The nonmoving party may not defeat summary judgment with the allegations in the complaint, or with “unsupported conjecture or conclusory statements.” Hernandez v. Spacelabs Med. Inc., 343 F.3d 1107, 1112 (9th Cir. 2003). All reasonable doubts and inferences to be drawn from the facts are to be viewed in the light most favorable to the nonmoving party. Matsushita Elec. Indus. Co., Ltd. v. Zenith Radio Corp., 475 U.S. 574, 587 (1986). The court must “construe liberally motion papers and pleadings filed by pro se inmates and should avoid applying summary judgment rules strictly.” Thomas v. Ponder, 611 F.3d 1144, 1150 (9th Cir. 2010) (citation omitted). This rule exempts pro se AICs from strict compliance with the summary judgment rules, but it does not exempt them from all compliance. Soto v. Sweetman, 882 F.3d 865, 872 (9th Cir. 2018); accord Blaisdell v. Frappiea, 729 F.3d 1237, 1241 (9th Cir. 2013) (“This rule relieves pro se litigants from the strict application of procedural rules and demands that a court not hold missing or inaccurate legal terminology or muddled draftsmanship against them.”). Summary judgment thus should be entered against “a party who fails to make a showing sufficient to establish the existence of an element essential to that party's case, and on which that party will bear the burden of proof at trial.” Celotex, 477 U.S. at 322.

DISCUSSION

As noted, Rodriguez contends that Sobotta violated his First Amendment right to petition the government for redress when she denied his grievances. Specifically, Rodriguez argues that his grievances were wrongfully rejected for not complying with the administrative rules, that Sobotta was attempting to cover up Brown's behavior, and that she retaliated against him when she chastised him for being disrespectful when denying his grievances. Defendants insist that they are entitled to summary judgment because Rodriguez's grievances were frivolous and thus not entitled to First Amendment protection and because Sobotta is entitled to qualified immunity. For clarity, the court addresses First Amendment principles, then addresses Rodriguez's grievances separately, beginning with Grievance II.

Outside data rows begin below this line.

DFT results

HSE run on BaFeN3 in Pmc21 finished: theoretical band gap = 0.0 eV
PET-OMat-S (machine-learned potential) run on Pd2Cu13 in P-1, +3% biaxial strain in the (001) plane, other dimensions held finished: energy relative to the unstrained cell = 20.36 meV/atom, mean in-plane stress, positive in tension = 8.111 GPa
GGA-PBEsol run on Ni3HgAlGa in Pmmm, biaxial ε_∥ = +1%, (001) plane finished: density of states within about 0.4 eV of the Fermi level = 0.486 states/eV per atom, energy relative to the unstrained cell = 1.388 meV/atom, mean in-plane stress, positive in tension = 1.750 GPa
GGA-PBEsol run on Na2CuSnCl6 in R3, at p = 1 GPa finished: volume = 23 Å³ per atom
MS-B86bl run on Ba5Bi2O2 in P4/mmm finished: mean electron mass = 0.18 electron masses
rev-vdW-DF2 run on As2STe2 in P2/m finished: volume = 26 Å³ per atom
HSE run on TaRhNi4 in F-43m finished: lowest optical phonon at the zone centre (negative if imaginary) = 128.5 cm⁻¹
GGA-PBEsol run on PdCo2PtGe2 in Amm2, at p = 1.5 GPa finished: theoretical band gap = 0.0 eV
r²SCAN run on Ca4MgSe5 in R-3m finished: hole mass (harmonic mean over directions) = 0.486 m_e
HSE run on Be2C3 in Pnnm finished: mean electron mass = 0.33 electron masses
HSE run on Y3Sc3Al2N8 in R3m, -0.75% strain applied along the [1-100] axis finished: volume = 12 Å³ per atom
GGA-PBEsol run on ordered Sc0.75In0.25N in Pm-3m, (001)-plane biaxial strain: +2%, cell clamped out of plane finished: lowest optical phonon at the zone centre (negative if imaginary) = 147.9 cm⁻¹
PET-MAD-S 1.6 (machine-learned potential) run on Li2InAlS2TeSe in P1 finished: lowest optical phonon at the zone centre (negative if imaginary) = 46.17 cm⁻¹
r²SCAN run on Ba2Y2O5 in C2/m, same cell size and shape as Ba2Sc2O5 finished: onset of strong absorption (10 per μm) = 4.965 eV, reflectance at 589 nm = 11.74 %, refractive index at 589 nm = 2.042, extinction coefficient at 589 nm = 0.000, refractive index at 193 nm = 2.481, extinction coefficient at 193 nm = 0.665
rev-vdW-DF2 run on H4PbNCl3 in R3 finished: shear modulus (Hill average) = 5.79 GPa, Young's modulus (Hill average) = 16.22 GPa, elastic constant C11 = 33.23 GPa, elastic constant C12 = 25.27 GPa, elastic constant C13 = 22.46 GPa
optB86b-vdW run on Ag2AlGaO4 in P2/m finished: energy of formation = -1.8 eV per atom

DFT results

At the PBEsol level, Co3 Pu1 in R$\bar{3}$m ((0001)-plane biaxial strain: +1.5%) (remark: doubtful) shows a mean atomic volume of 13.6 Å³ per atom.
At the HISS level, C1 Co1 Ga1 Mo1 in P$\bar{6}$m2 (remark: without LO-TO splitting) shows a highest Γ-point phonon frequency of 636 1/cm.
According to LDA, Co1 La1 Pt1 Si2 in P4/nmm (ferromagnetic order) has a net spin moment of 0.08 μB per atom.
At the MACE-MPA-0 (machine-learned potential) level, Al2 K2 S1 Se3 in Pm shows a heat of formation of -1.17 eV atom⁻¹.
According to HISS, FeNi2Ga in P4/mmm has a calculated bandgap of 0.00 eV.
At the GAM level, Al1 Ga6 P1 Sb6 in Imm2 shows a mean atomic volume of 29.6 Å³ per atom.
According to PBEsol, O6 Sc1 Ta1 Zr1 in P4$_2$nm (at p = 5 GPa) has a mean atomic volume of 11.8 Å³ per atom.
At the SCAN+rVV10 level, TiNb2Si2 in P4/mbm (-2.25% biaxial strain in the (001) plane, other dimensions held) shows an average DOS within approximately ±0.2 eV of the Fermi level of 0.249 states/eV per atom.
At the PBEsol level, CsCl-type HfRu (under uniaxial strain of +3% in the [111] direction) shows a lowest ω$_{opt}$(Γ) (< 0 if imaginary) of 156.7 1/cm.
According to r²SCAN, zinc monosulfide in P3m1 has an effective mass of electrons of 0.20 m₀. As measured, ZnS (phase not stated) has an electron mass of 0.28 m_e (at Γ).
At the TASK level, Br7 Nb3 Te1 in P3m1 (remark: doubtful) shows a directionally averaged hole effective mass (harmonic mean) of 3.568 m₀.
At the MACE-MPA-0 (machine-learned potential) level, Al8 Nb1 Ti3 in Cm (under uniaxial strain of +1% in the [010] direction) shows an E(ε) − E(0) of 0.580 meV/atom and a uniaxial stress (tension positive) of 1.175 GPa.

Calculated properties

With r2SCAN, we obtain for tetragonal Co2Li2Mo2NaSc4W3 (P4/mmm) (remark: the magnetic order is undecided) a largest local moment of 1.24 μ_B, a μ_0M of 0.02 T, an abs(P(E_F)) of 3 % and a magnetic energy difference ΔE = E_other − E_FM (lowest-energy other order) of 3 meV per magnetic atom.

With r²SCAN+rVV10, we obtain for tetragonal N2Sr (I4/mmm) a largest local moment of 0.26 μ_B, a μ_0M of 0.00 T and a magnetic energy difference ΔE = E_other − E_FM (lowest-energy other order) of -60 meV per magnetic atom.

Calculations on FeCo11 (P-62m) with r2SCAN yield a largest local moment of 2.88 μ_B, a μ_0M of 1.98 T, an abs(P(E_F)) of 67 % and a magnetic energy difference ΔE = E_other − E_FM (lowest-energy other order) of 86 meV per magnetic atom.

With r²SCANh, we obtain for Ru2Ta3O10 (P42/mnm) (remark: the magnetic order is undecided) a largest local moment of 0.52 μ_B, a μ_0M of 0.07 T and a magnetic energy difference ΔE = E_other − E_FM (lowest-energy other order) of 1 meV per magnetic atom.

With r2SCAN, we obtain for rhombohedral Hf3MnN5Sc (R3m) (remark: the magnetic order is undecided) a largest local moment of 4.07 μ_B, a μ_0M of 0.00 T, an abs(P(E_F)) of 0.00 % and a magnetic energy difference ΔE = E_other − E_FM (lowest-energy other order) of -3 meV per magnetic atom.

Calculations on trigonal O4ScV2 (P3121) with r2SCAN yield a largest local moment of 1.71 μ_B, a μ_0M of 0.00 T, an abs(P(E_F)) of 0.00 % and a magnetic energy difference ΔE = E_other − E_FM (lowest-energy other order) of -130 meV per magnetic atom.

Calculations on Sc4Hf4C7 (P2/m) with r2SCAN (remark: the magnetic order is undecided) yield a largest local moment of 0.06 μ_B, a μ_0M of 0.05 T and an abs(P(E_F)) of 12 %.

With r²SCAN+rVV10, we obtain for monoclinic Ba7Fe3GeKS16 (Pm) (remark: the magnetic order is undecided) a largest local moment of 2.98 μ_B, a μ_0M of 0.06 T, an abs(P(E_F)) of 5 % and a magnetic energy difference ΔE = E_other − E_FM (lowest-energy other order) of -16 meV per magnetic atom.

Computed values

Within DFT-PBE, Zn$_{2}$Cu$_{3}$(001) (Immm) (20.0 Å thick) is found to have a specific surface energy of 1.43 J m-2.

Substitutional Bi on the Sn site (BiSn) (site 2 of 2) in Sn$_{2}$Ti$_{2}$S$_{7}$Se (P3m1) (1 in every 6 substituted) was studied in PBE+D3(BJ), where its calculated HOMO-LUMO energy gap ΔE$_{HL}$ equals 0.000 eV.

A neutral P monovacancy (VP) (site 1 of 3) in ordered In$_{0.6}$Al$_{0.4}$P (Imm2) (30-atom simulation cell) was studied in DFT-PBEsol, where its mean radial displacement of the defect's first coordination shell (positive outward) equals -0.221 Å and its max. displacement of host atoms equals 0.495 Å.

Within DFT-PBE, rock-salt CaSe(001) (Fm-3m) (11.8 Å thick) is found to have a valence band maximum below the vacuum level of 4.82 eV.

An atomically thin sheet of α-GeSe (1 layer thick) was studied in LDA (VWN), where its calculated band gap equals 1.07 eV. Experimentally, GeSe (Pnma) has a band gap of 1.26 eV (nanostructure, 4 layers, diffuse reflectance).

A neutral As vacancy (site 4 of 4) in AlGaAs2 (Cm) (36-atom cell) was studied in DFT (r2SCAN), where its maximum local spin moment equals 0.137 Bohr magnetons.

Within DFT-PBEsol, Cu$_{6}$Ni(100) (C2/m) (12.6 Å thick) (remark: doubtful: it includes the strain energy of another functional's geometry) is found to have a specific surface energy of 1.85 J m-2.

The (001) surface of RuCoGeSi (P21) (9.4 Å film) was studied in DFT-PBEsol, where its average nearest-neighbor distance equals 2.339 Å, its slab thickness between the outermost nuclei equals 8.539 Å and its separation of the closest pair of atoms equals 2.259 Å.

InAl$_{2}$AsBi$_{2}$(010) (Cm) (4.5 Å thick) was studied in SevenNet-0 (machine-learned potential), where its specific surface energy equals 0.31 J m-2.

Within revPBE, ZrHfCo$_{4}$Si$_{4}$ (Cmmm) is found to have a ΔH$_{f}$ of -0.74 eV atom⁻¹.

zinc-blende GaSb (F-43m) was studied in DFT-PBE, where its a-axis lattice constant equals 6.218 Å, its density equals 5.291 g/cm3, its average nearest-neighbor distance equals 2.692 Å and its average distance from Ga to its 4 nearest neighbors equals 2.692 Å. In the lab, it shows a = 6.096 Å (300 K) and a density of 5.619 g/cm³ (sphalerite).

Sc2Ge4InGaTe10 (P3m1) was studied in rVV10, where its volume equals 29.8 Å3/atom.

Within DFT-PBE, VSi3C4 (P3m1) is found to have a net spin moment of 0.07 Bohr magnetons per atom.

A (101)-oriented slab of TiSb$_{2}$ (≈11 Å thick, Sb → Al substitution at the outermost Sb sites) was studied in DFT-PBE, where its calculated band gap equals 0.00 eV.

Within DFT-PBEsol, substitutional O on the N site (ON) (next to 2 Hf and 4 Ti) in ordered Hf$_{0.25}$Ti$_{0.75}$N (C2/m) (with 6.25% oxygen) is found to have an a-axis lattice constant of 10.03 Å, a length of lattice vector b of 3.035 Å, a unit cell dimension c of 5.279 Å, an average bond length at the dopant site (6 nearest neighbors) of 2.237 Å and a change in average atomic volume of 0.220 %.

A sheet of BiSbTe3 (P21/m) (2 layers) was studied in PBE+D3(BJ), where its electron affinity equals 4.34 eV.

Simulation summary

Formula, Case, Functional, Remark, Energy change on ligand uptake [eV]
chlorine-terminated m-HfO2(-111) with a Cl surface density of 9.2 nm⁻², "reaction HfBr* + Cl* + HBr(g) → HfBr2* + HCl(g) at a top Hf atom (originally bonded to 4 O and 3 Cl), 1.31 nm² cell", r²SCAN+rVV10, not checked against measurements; includes the strain of a crowded layer; may include a rearrangement of the surface, 0.01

A. First Amendment Right to Petition the Government for Redress

There are some key legal principles that inform the court's analysis of Rodriguez's constitutional challenge to Sobotta's handling of his grievances. “The First Amendment guarantees a prisoner a right to seek redress of grievances from prison authorities and as well as a right of meaningful access to the courts.” Jones v. Williams, 791 F.3d 1023, 1035 (9th Cir. 2015); see also Entler v. Gregoire, 872 F.3d 1031, 1039 (9th Cir. 2017) (“The most fundamental of the constitutional protections that prisoners retain are the First Amendment rights to file prison grievances.”). Where an AIC is required to exhaust the administrative grievance process, “a prisoner's fundamental right of access to the courts hinges on his ability to access the prison grievance system.” Bradley v. Hall, 64 F.3d 1279, 1280 (9th Cir. 1995), overruled on other grounds by Shaw v. Murphy, 532 U.S. 223, 230 n.2 (2001). Therefore, interference with the grievance process may, in certain circumstances, implicate the First Amendment. Retaliation against AICs for exercising their right to seek redress “is itself a constitutional violation, and prohibited as a matter of clearly established law.” Brodheim v. Cry, 584 F.3d 1262, 1269 (9th Cir. 2009); Rhodes v. Robinson, 408 F.3d 559, 567 (9th Cir. 2005).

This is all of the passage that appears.